- What is required:
What you give back should be exactly the opening lines of the data, ending with the line that contains "When PtSeI (P-1)" and including it.

- Records to process:
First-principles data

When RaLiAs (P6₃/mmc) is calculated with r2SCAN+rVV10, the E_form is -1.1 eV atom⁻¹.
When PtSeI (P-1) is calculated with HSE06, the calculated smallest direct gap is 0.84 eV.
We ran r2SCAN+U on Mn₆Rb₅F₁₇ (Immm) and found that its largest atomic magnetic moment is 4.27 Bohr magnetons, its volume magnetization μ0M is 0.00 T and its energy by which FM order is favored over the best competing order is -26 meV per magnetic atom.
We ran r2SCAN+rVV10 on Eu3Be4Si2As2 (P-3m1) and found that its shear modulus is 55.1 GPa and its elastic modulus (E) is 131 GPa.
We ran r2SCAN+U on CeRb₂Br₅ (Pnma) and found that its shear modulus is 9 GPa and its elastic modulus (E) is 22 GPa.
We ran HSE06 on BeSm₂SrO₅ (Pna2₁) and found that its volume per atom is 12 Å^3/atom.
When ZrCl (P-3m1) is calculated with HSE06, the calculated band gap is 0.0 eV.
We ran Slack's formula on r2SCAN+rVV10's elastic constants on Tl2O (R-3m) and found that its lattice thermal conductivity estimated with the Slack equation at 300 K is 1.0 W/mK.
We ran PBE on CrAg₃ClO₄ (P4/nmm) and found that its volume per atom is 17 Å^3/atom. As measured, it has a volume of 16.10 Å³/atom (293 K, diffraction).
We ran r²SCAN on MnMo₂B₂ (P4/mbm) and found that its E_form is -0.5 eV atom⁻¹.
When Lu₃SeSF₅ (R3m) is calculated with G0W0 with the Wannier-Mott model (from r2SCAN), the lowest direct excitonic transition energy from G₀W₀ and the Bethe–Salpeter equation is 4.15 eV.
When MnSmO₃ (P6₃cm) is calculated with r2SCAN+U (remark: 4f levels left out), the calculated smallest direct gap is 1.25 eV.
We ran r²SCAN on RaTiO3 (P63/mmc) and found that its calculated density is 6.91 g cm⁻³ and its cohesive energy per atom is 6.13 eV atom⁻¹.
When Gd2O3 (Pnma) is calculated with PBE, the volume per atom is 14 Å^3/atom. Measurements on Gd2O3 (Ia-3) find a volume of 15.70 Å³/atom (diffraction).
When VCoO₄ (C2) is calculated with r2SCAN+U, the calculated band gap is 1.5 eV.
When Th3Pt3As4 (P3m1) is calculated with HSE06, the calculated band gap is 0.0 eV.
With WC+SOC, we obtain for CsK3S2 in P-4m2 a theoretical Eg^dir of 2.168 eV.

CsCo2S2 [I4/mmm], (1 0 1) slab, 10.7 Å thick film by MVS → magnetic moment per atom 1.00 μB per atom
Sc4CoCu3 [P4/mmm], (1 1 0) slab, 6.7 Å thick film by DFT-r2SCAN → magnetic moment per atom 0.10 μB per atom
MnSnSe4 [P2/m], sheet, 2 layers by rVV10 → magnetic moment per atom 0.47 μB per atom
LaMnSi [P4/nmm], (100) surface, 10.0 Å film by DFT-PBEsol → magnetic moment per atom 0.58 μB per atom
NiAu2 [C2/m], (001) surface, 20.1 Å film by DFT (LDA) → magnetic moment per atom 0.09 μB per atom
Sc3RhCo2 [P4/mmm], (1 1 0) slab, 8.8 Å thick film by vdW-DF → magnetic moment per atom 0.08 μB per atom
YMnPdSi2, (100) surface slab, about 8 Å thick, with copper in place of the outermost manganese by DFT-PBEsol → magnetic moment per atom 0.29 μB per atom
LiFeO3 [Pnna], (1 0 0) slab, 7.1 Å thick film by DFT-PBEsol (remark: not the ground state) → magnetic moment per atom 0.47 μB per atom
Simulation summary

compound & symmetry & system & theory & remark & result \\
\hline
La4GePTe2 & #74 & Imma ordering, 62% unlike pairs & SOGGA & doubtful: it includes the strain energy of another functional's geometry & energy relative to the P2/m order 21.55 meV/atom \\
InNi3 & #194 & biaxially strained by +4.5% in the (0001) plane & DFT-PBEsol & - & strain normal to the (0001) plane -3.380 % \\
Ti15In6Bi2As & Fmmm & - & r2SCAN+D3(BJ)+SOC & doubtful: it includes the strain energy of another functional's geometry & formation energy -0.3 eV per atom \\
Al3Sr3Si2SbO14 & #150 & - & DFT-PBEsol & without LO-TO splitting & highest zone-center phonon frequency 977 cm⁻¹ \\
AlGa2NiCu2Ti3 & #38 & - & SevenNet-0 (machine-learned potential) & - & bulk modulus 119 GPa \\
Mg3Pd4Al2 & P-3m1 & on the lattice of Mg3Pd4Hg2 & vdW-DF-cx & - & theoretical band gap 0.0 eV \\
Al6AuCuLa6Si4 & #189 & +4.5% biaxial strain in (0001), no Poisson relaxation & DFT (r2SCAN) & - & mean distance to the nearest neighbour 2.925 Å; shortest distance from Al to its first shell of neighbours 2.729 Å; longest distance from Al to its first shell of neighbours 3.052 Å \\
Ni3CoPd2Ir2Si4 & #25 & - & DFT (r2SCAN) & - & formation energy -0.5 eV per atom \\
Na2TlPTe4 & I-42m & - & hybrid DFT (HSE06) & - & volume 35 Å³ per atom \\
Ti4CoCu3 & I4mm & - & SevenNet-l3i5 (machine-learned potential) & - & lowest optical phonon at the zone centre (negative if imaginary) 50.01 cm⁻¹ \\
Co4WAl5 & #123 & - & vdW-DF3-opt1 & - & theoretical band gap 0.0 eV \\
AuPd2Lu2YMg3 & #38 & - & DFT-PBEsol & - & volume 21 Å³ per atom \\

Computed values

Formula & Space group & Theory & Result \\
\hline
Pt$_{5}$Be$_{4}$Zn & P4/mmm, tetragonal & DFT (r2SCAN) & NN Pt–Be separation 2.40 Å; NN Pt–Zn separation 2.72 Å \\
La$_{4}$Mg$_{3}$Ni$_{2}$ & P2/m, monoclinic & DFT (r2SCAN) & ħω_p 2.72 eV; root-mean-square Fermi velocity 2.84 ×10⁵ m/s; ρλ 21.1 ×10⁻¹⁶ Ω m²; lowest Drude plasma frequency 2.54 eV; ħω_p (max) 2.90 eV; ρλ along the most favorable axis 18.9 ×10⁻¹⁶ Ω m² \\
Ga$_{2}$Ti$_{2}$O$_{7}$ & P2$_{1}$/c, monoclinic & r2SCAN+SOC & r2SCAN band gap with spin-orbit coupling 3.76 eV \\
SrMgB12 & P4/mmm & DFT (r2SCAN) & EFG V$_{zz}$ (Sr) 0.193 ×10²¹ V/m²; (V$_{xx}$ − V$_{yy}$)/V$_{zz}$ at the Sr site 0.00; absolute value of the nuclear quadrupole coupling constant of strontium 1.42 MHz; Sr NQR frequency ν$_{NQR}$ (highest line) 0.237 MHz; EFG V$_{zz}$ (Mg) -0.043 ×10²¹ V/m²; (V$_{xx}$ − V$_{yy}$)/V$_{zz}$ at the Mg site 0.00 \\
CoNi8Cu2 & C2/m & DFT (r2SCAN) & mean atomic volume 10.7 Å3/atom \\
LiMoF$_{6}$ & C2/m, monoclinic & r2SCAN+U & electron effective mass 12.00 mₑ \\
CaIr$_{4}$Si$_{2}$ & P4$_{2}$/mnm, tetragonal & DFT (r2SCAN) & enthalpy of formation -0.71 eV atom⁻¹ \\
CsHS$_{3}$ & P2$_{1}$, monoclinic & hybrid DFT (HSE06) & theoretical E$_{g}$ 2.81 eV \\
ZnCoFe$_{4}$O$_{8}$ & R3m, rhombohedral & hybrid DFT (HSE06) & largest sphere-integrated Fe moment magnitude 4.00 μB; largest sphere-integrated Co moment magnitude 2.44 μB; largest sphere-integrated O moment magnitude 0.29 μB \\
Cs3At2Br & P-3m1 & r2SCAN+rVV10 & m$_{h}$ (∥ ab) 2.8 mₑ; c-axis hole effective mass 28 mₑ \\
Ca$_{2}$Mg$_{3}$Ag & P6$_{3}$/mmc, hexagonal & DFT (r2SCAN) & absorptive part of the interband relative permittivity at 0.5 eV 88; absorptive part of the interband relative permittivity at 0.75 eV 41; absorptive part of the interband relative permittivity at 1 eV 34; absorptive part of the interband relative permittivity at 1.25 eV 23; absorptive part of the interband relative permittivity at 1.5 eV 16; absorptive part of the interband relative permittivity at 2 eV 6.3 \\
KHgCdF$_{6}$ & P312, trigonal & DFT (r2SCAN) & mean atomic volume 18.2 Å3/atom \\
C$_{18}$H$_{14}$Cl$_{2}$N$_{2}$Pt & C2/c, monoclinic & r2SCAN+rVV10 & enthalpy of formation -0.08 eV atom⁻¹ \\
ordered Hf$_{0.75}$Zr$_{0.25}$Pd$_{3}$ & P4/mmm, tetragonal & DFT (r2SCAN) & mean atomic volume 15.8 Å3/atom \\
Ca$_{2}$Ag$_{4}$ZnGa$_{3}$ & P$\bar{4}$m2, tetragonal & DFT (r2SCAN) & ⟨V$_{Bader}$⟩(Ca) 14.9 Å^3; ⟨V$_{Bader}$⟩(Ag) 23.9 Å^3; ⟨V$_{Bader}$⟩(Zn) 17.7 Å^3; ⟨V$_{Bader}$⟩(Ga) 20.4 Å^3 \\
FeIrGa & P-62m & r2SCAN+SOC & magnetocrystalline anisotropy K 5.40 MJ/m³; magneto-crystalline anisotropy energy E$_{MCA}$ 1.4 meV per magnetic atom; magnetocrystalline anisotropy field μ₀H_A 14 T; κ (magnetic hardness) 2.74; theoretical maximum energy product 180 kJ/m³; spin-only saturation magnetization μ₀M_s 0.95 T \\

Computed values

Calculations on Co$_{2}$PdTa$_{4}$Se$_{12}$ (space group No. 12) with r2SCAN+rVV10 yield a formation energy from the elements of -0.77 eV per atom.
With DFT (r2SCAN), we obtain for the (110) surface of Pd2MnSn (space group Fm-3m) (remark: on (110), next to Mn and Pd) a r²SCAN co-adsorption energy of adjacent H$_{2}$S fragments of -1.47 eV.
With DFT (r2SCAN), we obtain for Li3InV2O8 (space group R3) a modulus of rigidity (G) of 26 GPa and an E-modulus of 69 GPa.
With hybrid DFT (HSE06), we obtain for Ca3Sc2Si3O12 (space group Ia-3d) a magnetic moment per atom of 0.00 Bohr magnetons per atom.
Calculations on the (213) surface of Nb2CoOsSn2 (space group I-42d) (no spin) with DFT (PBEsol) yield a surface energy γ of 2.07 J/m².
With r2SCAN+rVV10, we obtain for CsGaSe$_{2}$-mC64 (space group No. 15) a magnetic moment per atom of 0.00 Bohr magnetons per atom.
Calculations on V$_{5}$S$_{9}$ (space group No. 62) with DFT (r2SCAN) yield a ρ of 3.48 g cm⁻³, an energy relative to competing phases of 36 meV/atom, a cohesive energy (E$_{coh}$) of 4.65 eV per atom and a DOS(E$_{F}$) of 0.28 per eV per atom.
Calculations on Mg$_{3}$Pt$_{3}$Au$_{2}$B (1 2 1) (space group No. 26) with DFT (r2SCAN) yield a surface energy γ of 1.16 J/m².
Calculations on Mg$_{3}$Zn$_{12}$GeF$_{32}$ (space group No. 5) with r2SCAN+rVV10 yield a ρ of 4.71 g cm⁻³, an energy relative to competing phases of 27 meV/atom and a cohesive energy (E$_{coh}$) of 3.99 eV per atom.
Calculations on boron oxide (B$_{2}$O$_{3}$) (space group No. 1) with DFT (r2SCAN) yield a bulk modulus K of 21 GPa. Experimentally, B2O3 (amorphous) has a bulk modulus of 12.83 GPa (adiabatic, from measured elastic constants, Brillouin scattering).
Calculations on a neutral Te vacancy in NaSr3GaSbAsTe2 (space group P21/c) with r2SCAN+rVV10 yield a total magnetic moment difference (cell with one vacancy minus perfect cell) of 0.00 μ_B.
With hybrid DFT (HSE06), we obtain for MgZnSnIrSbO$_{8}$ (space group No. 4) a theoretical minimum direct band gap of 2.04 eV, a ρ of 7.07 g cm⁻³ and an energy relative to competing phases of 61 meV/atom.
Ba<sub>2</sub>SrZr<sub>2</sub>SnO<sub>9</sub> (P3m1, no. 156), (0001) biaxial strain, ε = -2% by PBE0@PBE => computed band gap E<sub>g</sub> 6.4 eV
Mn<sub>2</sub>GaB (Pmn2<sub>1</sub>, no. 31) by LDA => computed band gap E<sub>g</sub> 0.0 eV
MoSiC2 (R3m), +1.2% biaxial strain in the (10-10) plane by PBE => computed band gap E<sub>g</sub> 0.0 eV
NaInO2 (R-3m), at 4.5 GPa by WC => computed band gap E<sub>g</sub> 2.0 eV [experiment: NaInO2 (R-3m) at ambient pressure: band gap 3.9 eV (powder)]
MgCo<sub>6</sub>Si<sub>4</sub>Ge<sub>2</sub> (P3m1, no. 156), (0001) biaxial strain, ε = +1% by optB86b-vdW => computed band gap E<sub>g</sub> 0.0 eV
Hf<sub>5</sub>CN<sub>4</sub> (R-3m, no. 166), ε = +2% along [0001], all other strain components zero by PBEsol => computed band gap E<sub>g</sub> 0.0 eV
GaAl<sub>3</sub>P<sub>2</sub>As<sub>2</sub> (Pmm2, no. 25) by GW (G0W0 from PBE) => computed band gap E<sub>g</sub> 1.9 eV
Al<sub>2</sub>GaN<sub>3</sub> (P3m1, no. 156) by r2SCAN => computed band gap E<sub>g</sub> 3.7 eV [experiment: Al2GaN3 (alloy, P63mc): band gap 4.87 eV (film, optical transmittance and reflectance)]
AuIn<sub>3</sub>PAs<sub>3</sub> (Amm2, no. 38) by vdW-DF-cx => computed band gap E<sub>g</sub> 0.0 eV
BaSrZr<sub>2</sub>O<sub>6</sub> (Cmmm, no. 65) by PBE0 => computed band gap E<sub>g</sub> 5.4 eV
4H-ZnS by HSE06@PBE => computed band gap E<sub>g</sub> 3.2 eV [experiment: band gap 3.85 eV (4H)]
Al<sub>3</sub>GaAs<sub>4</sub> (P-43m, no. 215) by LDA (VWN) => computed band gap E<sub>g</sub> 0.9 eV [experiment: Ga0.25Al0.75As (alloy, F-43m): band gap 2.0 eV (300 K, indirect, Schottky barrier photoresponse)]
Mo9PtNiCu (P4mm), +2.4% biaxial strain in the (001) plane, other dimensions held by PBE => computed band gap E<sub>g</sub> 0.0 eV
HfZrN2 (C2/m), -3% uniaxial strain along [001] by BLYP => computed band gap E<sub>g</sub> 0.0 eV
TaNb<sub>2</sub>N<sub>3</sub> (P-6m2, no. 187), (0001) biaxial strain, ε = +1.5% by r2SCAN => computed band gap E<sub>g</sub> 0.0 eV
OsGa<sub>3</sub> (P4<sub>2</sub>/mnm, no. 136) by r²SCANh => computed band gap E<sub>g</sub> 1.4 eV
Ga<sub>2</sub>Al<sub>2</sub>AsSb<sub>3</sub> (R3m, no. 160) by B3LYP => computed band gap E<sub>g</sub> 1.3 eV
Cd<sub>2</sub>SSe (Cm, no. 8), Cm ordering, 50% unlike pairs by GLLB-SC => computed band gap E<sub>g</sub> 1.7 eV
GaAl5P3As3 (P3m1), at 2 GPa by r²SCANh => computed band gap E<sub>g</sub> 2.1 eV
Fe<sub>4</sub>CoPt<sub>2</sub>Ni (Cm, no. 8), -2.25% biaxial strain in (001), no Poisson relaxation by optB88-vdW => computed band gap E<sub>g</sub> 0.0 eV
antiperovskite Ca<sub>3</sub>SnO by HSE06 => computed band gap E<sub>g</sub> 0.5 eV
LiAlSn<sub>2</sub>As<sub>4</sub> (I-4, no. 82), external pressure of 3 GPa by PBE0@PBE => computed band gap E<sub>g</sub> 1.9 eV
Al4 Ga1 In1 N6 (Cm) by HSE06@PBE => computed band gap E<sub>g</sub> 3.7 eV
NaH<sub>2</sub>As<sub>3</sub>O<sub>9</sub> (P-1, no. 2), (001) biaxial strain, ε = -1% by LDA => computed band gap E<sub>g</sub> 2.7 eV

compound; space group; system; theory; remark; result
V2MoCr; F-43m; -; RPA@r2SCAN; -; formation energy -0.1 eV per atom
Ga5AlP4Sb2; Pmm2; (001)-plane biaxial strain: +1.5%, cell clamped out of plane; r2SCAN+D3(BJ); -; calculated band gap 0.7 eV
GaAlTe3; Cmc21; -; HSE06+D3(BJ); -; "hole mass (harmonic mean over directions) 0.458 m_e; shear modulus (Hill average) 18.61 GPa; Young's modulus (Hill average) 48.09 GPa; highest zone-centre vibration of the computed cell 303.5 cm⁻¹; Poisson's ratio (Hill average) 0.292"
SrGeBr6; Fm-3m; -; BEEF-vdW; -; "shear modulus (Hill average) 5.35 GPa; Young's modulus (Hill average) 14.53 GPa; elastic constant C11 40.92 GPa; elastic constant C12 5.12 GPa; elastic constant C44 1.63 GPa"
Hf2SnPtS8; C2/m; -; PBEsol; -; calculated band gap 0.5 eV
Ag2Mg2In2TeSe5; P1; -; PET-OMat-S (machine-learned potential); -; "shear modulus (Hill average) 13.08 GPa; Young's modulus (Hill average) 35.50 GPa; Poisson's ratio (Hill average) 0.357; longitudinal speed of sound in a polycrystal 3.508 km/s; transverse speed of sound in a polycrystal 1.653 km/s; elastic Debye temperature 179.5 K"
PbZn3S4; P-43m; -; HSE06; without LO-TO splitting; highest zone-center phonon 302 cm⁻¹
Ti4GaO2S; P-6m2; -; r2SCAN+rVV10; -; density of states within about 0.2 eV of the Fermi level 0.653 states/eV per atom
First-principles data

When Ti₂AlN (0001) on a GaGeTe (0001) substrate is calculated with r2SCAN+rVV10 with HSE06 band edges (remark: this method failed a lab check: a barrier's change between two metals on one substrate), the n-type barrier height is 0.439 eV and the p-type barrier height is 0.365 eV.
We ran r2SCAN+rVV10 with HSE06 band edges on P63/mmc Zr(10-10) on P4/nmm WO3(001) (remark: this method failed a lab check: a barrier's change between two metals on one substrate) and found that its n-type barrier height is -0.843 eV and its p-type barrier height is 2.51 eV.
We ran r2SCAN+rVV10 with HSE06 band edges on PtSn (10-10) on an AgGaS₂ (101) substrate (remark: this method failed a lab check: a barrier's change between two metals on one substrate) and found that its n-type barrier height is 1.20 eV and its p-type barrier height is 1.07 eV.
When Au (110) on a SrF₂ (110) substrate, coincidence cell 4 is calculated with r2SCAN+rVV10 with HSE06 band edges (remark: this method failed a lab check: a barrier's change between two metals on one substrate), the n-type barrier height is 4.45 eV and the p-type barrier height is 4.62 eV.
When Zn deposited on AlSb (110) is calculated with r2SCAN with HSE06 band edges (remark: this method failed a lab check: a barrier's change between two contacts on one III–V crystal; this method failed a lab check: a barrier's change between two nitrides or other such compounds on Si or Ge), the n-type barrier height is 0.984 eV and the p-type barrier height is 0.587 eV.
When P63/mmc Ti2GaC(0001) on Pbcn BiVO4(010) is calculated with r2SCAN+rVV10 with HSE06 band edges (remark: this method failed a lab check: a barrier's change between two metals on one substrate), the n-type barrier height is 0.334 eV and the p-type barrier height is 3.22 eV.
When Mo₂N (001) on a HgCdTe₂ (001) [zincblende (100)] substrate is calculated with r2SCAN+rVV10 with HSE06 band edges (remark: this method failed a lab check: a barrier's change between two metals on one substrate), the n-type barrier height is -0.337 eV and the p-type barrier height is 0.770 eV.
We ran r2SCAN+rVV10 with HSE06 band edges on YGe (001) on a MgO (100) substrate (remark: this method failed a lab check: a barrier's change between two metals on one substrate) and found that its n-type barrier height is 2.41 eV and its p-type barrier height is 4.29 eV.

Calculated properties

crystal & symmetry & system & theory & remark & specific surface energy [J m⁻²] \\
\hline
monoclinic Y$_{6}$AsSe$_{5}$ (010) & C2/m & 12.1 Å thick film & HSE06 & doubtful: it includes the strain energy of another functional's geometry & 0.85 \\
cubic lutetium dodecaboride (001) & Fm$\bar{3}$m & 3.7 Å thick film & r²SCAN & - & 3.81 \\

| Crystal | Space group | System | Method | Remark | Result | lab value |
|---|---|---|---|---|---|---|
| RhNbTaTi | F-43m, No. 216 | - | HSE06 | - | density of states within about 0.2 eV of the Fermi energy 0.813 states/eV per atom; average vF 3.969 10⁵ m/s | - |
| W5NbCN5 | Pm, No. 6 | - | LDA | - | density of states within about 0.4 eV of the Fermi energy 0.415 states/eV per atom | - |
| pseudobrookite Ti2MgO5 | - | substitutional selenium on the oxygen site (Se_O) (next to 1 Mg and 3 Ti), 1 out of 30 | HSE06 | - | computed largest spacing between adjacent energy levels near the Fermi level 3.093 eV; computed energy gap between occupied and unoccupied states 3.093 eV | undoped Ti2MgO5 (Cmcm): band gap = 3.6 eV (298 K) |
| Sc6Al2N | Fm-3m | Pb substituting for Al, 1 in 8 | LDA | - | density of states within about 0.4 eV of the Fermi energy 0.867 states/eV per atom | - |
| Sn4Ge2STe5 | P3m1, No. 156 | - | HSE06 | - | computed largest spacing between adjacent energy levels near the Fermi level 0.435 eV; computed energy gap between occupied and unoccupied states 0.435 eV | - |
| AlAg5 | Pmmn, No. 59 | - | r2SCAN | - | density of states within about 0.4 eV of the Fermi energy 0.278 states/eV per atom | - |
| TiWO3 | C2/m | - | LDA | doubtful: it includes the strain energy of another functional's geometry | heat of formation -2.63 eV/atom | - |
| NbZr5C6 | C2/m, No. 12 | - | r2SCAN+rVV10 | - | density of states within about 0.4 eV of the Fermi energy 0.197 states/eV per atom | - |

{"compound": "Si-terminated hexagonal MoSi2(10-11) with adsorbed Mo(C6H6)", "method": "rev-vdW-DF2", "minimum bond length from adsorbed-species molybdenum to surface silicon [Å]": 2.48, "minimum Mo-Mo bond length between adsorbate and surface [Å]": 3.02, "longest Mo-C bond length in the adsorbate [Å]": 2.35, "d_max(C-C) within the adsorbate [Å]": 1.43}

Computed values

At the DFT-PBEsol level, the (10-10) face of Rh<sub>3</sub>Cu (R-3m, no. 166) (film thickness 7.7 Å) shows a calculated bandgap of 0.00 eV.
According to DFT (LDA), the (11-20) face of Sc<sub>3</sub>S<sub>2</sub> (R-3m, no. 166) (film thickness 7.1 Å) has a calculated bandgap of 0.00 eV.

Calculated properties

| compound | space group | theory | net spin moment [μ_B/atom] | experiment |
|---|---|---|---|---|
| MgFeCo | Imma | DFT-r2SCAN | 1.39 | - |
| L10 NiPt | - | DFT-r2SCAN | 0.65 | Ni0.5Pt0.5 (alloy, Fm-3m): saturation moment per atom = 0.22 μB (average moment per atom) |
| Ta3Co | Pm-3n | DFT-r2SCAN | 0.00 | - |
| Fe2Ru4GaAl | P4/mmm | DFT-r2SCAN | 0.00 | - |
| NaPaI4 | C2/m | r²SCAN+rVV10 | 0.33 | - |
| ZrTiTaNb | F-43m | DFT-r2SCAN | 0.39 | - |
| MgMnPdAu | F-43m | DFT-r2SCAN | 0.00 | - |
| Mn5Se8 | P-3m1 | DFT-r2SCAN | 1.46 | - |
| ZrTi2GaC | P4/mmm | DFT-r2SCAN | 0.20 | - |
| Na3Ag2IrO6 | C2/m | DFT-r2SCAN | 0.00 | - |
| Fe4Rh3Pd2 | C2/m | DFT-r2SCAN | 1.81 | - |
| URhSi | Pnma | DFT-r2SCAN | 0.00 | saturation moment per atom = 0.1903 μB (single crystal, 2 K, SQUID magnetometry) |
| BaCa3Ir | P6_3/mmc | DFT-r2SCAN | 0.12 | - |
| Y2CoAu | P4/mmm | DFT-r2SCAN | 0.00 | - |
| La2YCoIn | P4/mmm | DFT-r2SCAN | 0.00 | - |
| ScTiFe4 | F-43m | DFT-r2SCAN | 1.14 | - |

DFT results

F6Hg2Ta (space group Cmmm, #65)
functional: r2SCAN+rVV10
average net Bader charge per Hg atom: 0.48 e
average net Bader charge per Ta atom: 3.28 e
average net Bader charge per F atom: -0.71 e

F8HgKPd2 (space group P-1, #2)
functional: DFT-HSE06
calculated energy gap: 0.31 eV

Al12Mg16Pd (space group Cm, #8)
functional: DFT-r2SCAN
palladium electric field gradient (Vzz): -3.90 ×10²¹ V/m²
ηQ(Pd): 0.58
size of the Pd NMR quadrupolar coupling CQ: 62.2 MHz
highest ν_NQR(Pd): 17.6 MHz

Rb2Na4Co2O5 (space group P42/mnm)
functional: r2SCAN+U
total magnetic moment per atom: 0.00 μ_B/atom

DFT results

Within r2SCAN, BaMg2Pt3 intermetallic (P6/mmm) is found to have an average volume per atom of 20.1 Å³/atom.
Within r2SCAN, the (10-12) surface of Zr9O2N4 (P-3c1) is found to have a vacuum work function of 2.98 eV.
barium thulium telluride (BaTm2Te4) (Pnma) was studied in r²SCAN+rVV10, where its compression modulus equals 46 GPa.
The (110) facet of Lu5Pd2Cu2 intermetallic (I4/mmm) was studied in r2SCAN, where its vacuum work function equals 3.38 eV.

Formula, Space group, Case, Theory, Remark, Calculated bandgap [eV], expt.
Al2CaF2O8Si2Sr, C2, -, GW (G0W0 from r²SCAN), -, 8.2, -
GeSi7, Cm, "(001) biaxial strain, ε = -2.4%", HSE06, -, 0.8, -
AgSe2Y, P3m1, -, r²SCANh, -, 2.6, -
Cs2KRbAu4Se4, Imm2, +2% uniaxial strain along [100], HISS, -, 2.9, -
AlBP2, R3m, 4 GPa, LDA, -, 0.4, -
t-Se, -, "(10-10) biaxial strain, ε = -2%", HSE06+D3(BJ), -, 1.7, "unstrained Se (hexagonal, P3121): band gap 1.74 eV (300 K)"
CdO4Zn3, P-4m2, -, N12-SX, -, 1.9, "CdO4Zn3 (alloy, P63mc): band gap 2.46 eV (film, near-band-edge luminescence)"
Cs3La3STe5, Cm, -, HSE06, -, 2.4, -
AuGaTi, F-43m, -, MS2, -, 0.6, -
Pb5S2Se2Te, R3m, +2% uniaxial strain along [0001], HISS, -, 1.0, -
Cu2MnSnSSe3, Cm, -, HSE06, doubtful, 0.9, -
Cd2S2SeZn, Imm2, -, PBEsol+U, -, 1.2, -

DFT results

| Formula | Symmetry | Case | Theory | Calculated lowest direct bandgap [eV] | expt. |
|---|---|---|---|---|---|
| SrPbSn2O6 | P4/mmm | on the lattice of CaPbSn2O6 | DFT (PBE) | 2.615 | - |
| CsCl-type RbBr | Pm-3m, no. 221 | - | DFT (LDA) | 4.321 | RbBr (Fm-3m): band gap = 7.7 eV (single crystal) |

- Solution to this problem:
First-principles data

When RaLiAs (P6₃/mmc) is calculated with r2SCAN+rVV10, the E_form is -1.1 eV atom⁻¹.
When PtSeI (P-1) is calculated with HSE06, the calculated smallest direct gap is 0.84 eV.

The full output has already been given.